Extract:
============================================================

Adelaide Observer (SA : 1843 - 1904), Saturday 28 October 1893, page 14

Tuesday, 11 September 2018

THE FREEDOM OF THOUGHT

A DARINGLY HERETICAL BOOK
 COMPLETE INTELLECTUAL FREEDOM DEFENDED.

WILL THE WORK BE PROSECUTED?


"A History of Freedom of Thought," (by J. B. Bury, D.Litt., L.L.D. (Williams and Norgate), is one of the most remarkable books issued in recent years. The work is not merely a history of freedom of thought; it is an able and eloquent plea for freedom of thought. In fact, no rationalist could have written a more whole-hearted defence of rationalism. The fact that such a book can be published broadcast as one of a series of other books shows in a most striking way the remarkable growth of liberal sentiments in modern times.
 The first chapters of the book, "Reason Free," dealing with Greece and Rome; "Reason in Prison," dealing with the middle ages; and "Prospect of Deliverance," dealing with the Renaissance and the Reformation, are exceedingly well done, and set forth in a succinct and interesting way the position of free thought and free thinking from the days of the early Greek philosophers down to the days of Luther.
The author contends, not merely that the rise of Christianity in the early centuries of the Christian era was accompanied by the growth of ignorance, superstition, and bigotry; he holds that that growth was the direct and inevitable result of the very nature of Christian doctrines and the Christian Scriptures. He says: "The profound conviction that those who did not believe in its (the Christian Church's) doctrines would be damned eternally, and that God punishes theological error as if it were the most heinous of crimes, led naturally to persecution. It was a duty to impose on men the only true doctrine, seeing that their own eternal interests were at stake, and to hinder errors from spreading. Heretics were more than ordinary criminals, and the pains that man should inflict upon them were as nothing to the tortures awaiting them in hell." Really this was quite a logical position. If it was right of God to roast heretics hereafter, there could be nothing very wrong in anticipating Deity by doing a little preliminary roasting here. Besides, this course, granting that the doctrine of eternal torments for heresy is true, was the most merciful one. For surely it is better to roast a few heretics on earth than to permit them to live and preach their doctrines, with the final result of causing millions of heretics to be roasted in hell.

============================================================

Exercise details:
According to the review of the book on freedom of thought, what is the title of the chapter dealing with the Middle Ages?

Information shown:
============================================================

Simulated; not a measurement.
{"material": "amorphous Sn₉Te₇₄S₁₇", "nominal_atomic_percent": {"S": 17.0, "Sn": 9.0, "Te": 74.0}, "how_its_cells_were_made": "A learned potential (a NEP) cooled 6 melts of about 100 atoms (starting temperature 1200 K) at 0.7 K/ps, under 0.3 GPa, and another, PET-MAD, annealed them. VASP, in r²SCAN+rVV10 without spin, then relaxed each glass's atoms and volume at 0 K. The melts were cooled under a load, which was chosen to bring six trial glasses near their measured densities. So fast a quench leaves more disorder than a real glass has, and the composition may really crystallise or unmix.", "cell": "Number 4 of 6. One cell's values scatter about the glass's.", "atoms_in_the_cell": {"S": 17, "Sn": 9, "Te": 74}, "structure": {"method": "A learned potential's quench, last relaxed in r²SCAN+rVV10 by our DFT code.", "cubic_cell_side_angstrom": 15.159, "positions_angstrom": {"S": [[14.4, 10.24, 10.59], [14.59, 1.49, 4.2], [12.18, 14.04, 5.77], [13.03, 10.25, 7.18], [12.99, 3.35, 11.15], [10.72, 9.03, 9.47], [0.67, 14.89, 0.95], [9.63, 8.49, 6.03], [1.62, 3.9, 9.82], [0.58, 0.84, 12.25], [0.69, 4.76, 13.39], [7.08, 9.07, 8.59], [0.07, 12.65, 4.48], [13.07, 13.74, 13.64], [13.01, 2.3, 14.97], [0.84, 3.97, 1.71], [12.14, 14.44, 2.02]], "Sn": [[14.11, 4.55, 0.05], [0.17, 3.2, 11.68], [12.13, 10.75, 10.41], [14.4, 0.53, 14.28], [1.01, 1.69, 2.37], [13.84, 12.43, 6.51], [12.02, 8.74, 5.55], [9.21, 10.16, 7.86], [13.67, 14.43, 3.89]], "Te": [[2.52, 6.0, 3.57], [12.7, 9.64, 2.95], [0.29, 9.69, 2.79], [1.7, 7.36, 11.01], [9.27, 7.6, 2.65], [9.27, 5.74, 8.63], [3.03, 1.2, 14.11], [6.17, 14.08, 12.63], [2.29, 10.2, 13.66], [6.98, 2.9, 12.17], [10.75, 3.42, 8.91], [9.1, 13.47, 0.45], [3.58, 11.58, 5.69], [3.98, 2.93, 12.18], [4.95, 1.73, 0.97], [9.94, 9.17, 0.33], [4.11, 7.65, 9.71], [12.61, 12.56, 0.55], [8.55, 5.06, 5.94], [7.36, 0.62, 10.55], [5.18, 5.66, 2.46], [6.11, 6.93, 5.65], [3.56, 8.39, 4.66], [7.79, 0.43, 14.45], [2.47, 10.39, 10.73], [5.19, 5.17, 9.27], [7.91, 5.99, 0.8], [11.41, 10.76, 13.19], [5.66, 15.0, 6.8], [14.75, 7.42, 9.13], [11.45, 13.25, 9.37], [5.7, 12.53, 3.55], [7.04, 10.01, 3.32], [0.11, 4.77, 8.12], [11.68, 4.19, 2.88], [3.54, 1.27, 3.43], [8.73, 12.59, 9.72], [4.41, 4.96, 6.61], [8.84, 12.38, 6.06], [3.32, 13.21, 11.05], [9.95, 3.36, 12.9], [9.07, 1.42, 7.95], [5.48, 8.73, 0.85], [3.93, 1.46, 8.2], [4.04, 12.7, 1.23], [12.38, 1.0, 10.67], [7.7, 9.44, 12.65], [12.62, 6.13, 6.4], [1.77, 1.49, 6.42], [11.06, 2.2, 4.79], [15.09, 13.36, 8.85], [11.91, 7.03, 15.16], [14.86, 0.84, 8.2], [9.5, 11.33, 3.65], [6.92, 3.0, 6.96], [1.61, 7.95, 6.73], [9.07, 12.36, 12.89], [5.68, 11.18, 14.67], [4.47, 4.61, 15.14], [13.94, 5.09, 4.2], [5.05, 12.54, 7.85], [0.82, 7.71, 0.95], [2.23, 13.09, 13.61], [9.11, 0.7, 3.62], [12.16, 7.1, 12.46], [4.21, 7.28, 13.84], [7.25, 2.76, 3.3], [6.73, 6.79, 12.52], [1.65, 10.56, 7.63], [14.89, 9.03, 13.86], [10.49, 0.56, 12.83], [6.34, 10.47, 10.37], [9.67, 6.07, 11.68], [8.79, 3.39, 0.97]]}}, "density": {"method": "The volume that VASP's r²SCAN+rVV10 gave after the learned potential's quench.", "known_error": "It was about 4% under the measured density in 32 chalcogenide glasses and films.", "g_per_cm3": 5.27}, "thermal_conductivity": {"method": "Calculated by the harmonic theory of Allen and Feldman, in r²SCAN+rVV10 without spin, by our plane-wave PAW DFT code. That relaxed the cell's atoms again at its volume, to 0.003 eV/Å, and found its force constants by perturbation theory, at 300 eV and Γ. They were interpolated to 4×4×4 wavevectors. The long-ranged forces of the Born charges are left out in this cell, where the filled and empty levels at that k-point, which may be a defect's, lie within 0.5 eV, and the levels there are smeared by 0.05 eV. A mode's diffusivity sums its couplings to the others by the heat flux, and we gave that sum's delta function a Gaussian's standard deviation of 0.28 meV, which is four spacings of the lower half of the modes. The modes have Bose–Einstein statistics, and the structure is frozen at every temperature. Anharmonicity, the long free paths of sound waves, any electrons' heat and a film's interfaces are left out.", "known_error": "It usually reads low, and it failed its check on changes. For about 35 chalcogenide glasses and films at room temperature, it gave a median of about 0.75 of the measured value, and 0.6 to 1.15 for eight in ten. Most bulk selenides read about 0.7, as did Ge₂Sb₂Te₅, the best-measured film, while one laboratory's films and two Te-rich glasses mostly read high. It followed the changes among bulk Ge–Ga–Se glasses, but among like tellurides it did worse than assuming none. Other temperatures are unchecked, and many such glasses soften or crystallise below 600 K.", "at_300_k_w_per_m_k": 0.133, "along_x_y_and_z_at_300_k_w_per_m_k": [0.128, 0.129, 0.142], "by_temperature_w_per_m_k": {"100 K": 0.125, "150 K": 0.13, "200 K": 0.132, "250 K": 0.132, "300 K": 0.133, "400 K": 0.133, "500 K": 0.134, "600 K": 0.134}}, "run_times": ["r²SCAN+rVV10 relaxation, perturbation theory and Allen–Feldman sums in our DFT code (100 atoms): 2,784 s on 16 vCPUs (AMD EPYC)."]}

============================================================

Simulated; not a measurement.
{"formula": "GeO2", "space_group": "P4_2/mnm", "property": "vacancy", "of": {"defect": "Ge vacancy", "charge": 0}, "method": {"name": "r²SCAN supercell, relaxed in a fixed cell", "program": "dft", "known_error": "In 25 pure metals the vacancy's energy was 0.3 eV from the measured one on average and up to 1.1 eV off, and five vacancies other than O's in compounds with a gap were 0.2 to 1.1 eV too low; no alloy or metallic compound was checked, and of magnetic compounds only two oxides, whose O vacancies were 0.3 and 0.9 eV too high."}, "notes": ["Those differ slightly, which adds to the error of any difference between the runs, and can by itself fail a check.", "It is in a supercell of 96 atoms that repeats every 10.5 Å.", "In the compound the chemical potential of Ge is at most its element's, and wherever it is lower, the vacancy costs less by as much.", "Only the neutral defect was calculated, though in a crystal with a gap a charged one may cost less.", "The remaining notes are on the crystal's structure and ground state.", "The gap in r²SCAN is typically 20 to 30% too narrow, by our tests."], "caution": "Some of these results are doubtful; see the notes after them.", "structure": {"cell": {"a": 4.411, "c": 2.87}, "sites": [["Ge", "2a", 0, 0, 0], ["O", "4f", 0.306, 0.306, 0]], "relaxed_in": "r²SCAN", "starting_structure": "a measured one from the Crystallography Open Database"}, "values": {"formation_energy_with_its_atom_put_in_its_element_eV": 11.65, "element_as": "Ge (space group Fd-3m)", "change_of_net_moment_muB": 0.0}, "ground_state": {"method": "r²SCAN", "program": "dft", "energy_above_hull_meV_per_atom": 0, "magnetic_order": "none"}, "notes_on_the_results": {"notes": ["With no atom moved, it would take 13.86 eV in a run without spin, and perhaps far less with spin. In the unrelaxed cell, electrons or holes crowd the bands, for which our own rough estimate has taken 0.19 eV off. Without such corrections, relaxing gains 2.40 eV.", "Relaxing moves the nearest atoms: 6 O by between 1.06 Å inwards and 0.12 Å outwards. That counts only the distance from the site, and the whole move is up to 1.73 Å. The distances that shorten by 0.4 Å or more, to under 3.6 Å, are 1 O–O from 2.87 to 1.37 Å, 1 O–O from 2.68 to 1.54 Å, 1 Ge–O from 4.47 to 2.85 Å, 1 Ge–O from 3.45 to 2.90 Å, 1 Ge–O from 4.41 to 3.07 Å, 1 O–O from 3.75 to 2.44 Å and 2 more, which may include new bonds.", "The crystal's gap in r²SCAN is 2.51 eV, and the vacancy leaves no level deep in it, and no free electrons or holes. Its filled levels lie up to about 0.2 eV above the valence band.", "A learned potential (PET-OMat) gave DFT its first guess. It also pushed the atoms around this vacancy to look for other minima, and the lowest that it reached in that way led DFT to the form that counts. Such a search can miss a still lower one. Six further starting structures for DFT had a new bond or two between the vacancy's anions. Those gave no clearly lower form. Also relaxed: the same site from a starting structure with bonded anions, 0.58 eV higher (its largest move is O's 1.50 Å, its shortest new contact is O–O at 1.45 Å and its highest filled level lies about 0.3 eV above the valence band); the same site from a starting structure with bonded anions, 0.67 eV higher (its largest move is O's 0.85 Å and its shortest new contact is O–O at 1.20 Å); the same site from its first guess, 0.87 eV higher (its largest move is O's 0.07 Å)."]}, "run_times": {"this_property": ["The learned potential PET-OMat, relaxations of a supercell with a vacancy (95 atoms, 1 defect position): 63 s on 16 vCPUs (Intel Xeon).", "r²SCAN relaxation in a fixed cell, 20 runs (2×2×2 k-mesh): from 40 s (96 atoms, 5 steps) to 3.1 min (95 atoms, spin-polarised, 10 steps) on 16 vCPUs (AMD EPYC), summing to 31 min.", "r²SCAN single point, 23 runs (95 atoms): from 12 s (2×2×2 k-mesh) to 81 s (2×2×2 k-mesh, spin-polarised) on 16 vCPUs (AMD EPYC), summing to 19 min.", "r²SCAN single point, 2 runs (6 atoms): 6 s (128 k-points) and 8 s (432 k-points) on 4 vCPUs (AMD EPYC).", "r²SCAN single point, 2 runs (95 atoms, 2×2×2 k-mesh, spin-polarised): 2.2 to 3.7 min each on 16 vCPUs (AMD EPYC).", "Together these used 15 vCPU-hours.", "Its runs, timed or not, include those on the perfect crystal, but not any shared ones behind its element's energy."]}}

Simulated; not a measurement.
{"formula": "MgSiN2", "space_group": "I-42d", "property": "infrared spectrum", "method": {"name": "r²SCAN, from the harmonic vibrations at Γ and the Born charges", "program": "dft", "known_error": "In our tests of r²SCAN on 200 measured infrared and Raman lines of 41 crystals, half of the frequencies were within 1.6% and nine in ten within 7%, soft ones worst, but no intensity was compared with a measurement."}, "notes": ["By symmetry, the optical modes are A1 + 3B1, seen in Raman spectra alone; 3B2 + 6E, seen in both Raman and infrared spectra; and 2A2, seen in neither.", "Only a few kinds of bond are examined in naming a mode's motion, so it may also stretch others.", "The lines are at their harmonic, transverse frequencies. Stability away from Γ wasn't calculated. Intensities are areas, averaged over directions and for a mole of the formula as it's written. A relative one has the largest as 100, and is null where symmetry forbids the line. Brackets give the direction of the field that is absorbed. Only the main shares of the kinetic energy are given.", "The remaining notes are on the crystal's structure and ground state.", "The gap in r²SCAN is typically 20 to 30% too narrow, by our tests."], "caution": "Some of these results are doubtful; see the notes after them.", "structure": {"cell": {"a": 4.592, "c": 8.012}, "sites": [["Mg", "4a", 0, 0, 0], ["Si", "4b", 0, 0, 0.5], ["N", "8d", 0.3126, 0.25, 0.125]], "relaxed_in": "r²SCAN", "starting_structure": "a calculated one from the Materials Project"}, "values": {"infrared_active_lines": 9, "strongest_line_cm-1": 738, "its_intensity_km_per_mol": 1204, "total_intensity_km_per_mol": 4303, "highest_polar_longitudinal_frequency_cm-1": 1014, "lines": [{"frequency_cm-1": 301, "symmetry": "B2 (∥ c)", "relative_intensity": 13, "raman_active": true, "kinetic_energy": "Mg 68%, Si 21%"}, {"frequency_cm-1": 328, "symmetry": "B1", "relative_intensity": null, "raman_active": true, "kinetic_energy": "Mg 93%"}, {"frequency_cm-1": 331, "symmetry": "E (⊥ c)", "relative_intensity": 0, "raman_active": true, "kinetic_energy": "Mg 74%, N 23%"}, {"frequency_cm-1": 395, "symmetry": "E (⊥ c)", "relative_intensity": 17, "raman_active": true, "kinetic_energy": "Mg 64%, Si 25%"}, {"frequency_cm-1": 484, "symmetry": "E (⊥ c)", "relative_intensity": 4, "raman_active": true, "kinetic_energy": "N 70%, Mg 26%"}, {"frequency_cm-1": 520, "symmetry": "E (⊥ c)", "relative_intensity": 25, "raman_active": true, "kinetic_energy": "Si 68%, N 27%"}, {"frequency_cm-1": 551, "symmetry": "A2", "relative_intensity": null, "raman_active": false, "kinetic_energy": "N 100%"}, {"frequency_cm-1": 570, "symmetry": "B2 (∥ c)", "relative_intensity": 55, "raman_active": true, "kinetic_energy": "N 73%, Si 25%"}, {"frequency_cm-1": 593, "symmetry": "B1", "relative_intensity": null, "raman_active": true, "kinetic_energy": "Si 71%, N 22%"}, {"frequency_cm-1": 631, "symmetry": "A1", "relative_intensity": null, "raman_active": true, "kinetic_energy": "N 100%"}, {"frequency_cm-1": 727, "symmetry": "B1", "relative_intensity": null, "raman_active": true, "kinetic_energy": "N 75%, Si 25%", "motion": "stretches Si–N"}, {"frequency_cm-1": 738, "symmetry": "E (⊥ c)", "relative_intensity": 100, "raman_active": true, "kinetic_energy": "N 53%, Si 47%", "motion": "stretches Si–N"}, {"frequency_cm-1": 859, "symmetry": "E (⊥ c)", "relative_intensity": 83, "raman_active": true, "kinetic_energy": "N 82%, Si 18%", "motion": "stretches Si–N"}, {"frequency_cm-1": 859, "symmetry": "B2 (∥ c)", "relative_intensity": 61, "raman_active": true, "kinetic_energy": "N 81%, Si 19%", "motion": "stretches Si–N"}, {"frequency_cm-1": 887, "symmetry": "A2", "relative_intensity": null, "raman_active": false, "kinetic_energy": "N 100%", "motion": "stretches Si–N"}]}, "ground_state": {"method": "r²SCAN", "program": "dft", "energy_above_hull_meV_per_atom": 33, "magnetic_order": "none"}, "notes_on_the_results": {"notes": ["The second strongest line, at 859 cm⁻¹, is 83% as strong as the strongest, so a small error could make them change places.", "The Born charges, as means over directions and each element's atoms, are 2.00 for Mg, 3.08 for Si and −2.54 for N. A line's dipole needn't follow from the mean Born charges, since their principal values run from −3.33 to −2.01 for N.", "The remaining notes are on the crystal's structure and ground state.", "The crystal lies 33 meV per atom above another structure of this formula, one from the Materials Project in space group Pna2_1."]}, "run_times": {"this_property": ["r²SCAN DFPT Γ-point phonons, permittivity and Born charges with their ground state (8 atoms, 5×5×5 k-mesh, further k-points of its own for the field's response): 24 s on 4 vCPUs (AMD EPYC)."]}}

============================================================

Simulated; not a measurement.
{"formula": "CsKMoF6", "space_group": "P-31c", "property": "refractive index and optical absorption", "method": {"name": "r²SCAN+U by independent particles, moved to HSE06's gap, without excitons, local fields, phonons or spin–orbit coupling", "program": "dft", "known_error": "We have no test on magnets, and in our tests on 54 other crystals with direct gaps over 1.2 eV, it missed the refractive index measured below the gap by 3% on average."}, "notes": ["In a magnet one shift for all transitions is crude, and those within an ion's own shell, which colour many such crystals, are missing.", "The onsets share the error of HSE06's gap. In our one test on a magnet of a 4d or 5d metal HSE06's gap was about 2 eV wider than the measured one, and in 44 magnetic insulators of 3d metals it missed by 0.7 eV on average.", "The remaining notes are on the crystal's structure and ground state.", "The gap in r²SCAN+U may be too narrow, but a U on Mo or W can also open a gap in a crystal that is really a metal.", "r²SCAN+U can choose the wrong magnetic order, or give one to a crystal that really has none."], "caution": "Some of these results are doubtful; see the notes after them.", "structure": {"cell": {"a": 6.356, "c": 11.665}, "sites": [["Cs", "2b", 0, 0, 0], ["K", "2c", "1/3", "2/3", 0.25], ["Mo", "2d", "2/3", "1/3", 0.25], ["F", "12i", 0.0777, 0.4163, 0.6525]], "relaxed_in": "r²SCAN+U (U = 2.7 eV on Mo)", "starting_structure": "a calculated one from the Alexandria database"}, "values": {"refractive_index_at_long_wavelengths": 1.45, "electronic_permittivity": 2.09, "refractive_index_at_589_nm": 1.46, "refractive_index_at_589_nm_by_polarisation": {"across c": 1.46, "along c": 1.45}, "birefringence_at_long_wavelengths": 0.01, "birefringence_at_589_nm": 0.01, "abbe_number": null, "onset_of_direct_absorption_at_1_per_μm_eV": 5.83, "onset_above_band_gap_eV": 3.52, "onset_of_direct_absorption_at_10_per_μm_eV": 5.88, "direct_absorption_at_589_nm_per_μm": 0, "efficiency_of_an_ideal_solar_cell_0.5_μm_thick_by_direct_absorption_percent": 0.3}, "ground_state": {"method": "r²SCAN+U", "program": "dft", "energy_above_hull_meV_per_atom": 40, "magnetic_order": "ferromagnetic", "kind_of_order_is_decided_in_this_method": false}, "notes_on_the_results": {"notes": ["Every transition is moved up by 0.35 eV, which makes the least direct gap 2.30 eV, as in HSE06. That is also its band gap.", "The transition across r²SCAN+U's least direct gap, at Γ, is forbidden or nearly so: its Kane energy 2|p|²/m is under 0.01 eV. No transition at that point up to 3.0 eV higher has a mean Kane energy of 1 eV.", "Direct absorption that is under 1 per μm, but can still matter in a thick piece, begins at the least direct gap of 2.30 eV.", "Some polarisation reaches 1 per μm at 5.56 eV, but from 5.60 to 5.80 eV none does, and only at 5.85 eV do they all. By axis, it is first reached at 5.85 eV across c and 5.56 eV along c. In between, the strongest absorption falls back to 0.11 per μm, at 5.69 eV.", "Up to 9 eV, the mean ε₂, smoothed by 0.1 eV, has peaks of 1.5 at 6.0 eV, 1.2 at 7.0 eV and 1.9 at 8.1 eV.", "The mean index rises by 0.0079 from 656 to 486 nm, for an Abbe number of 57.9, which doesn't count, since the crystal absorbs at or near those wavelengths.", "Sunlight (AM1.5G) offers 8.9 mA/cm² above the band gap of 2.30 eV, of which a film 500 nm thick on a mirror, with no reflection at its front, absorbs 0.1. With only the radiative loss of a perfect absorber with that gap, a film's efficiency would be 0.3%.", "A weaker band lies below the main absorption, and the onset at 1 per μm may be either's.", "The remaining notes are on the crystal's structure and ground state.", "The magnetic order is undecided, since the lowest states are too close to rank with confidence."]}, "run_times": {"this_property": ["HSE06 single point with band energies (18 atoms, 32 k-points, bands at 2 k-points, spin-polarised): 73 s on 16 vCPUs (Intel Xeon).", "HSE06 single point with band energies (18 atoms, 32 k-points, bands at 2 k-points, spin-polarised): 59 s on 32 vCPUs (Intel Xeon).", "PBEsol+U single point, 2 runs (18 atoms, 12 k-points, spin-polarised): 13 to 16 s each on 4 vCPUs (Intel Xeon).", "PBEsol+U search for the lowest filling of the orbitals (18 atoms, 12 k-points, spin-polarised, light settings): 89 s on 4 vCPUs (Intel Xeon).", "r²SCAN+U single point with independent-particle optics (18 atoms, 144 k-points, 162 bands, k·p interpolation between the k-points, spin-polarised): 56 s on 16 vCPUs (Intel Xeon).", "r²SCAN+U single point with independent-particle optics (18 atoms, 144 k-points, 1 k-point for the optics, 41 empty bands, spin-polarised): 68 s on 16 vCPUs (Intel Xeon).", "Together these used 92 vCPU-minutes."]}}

============================================================

Your response:
"Reason in Prison"